Bio/CV
Joie Estrella Horwitz is a filmmaker originally from the Southwest borderlands region. Her work naviagtes the growing militarization and xenophobic discourses in the border landscape and their impact on its inhabitants. Her filmmaking combines research-based fieldwork with fiction storytelling, delving into the space between fact and fiction at the intersection of physical and psychological borders.
After completing her MFA in Film/Video from the California Institute of the Arts, Filmmaker Magazine named her one of the “25 New Faces of Independent Film”. Her work has screened Images Festival, DOK Leipzig, Brooklyn Film Festival, UnionDocs, Le Cinéma Club, REDCAT, Visions du Reel, ICDOCS, Rooftop Films, Flaherty Seminar, Tacoma Film Festival, among others. Her most recent film, A Summer Job, won Best Fiction Short at the New Orleans Film Festival.
She has been awarded fellowships to the Women at Sundance Adobe Fellowship, Sundance Institute’s Creative Producing Lab, the Robert Flaherty Film Seminar and the Logan Nonfiction program.
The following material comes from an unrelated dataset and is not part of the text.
Simulation summary

With DFT (PBEsol), we obtain for PdCu$_{2}$Sn$_{4}$ (space group R-3m) a density of states within about 0.2 eV of the Fermi level of 0.368 states/eV per atom, a shear modulus (Hill average) of 31.44 GPa, a Young's modulus (Hill average) of 84.49 GPa, an elastic constant C11 of 125.5 GPa, an elastic constant C12 of 80.89 GPa and an elastic constant C13 of 63.50 GPa.

With OFR2, we obtain for Ta3FeRh2 (space group P4/mmm) a density of states within about 0.2 eV of the Fermi level of 0.958 states/eV per atom.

Her projects have been awarded grants from the SFFILM Rainin Screenwriting Grant, Allan Sekula Social Documentary Fund, Princess Grace Foundation Award, Alison Doerner Fund for Women Pioneers in Filmmaking, and the Tim Disney Prize for Excellence in the Storytelling Arts.
Currently, she is collaborating on two feature projects: Dreamland, produced by PASTEL, and When the Sun Warms produced by Tender.